- **Work request**
Only the lines from the start of the entries up to and including the line with "Ag6RuF12 [R-3] /" should be written out, exactly as they stand.

- **The data**
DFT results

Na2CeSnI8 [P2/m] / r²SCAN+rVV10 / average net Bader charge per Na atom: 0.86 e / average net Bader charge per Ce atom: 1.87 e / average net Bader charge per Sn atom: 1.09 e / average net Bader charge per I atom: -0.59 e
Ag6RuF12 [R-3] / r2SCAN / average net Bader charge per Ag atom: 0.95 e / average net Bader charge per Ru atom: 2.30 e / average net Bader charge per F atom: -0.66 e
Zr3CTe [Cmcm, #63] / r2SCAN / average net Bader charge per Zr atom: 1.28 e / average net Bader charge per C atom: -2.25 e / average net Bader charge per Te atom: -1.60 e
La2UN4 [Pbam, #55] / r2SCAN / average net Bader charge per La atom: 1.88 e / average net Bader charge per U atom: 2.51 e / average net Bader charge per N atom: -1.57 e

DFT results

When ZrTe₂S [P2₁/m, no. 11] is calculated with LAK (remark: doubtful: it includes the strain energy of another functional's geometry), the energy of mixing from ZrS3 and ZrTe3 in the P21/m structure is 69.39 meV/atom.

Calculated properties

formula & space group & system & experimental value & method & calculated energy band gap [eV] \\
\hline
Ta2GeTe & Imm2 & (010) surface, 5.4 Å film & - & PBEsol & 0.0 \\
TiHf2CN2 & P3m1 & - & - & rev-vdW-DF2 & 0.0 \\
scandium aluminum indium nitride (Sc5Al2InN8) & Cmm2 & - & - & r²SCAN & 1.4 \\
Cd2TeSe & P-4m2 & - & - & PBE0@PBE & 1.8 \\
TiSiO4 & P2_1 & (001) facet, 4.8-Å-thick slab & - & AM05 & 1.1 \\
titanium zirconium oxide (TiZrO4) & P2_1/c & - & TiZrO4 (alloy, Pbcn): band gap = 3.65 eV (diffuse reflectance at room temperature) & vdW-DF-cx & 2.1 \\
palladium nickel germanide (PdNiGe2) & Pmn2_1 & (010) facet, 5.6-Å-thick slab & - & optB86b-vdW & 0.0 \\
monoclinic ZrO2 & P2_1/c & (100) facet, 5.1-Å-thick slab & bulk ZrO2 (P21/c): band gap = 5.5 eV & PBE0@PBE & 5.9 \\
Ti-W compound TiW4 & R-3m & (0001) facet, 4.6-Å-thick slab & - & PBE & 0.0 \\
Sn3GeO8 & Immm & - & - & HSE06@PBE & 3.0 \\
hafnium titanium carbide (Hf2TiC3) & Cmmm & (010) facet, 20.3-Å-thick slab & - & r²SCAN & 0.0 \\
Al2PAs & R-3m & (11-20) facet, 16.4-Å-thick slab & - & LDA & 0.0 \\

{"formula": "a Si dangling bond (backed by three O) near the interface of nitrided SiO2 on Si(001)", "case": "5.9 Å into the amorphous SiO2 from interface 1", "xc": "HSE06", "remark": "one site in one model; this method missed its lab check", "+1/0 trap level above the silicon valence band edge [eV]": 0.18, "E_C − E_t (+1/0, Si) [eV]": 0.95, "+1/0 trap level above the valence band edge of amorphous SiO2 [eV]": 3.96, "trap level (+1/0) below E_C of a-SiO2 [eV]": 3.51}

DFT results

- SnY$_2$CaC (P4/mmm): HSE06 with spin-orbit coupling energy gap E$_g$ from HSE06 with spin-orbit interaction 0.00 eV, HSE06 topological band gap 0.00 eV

- **Completed exercise**
DFT results

Na2CeSnI8 [P2/m] / r²SCAN+rVV10 / average net Bader charge per Na atom: 0.86 e / average net Bader charge per Ce atom: 1.87 e / average net Bader charge per Sn atom: 1.09 e / average net Bader charge per I atom: -0.59 e
Ag6RuF12 [R-3] / r2SCAN / average net Bader charge per Ag atom: 0.95 e / average net Bader charge per Ru atom: 2.30 e / average net Bader charge per F atom: -0.66 e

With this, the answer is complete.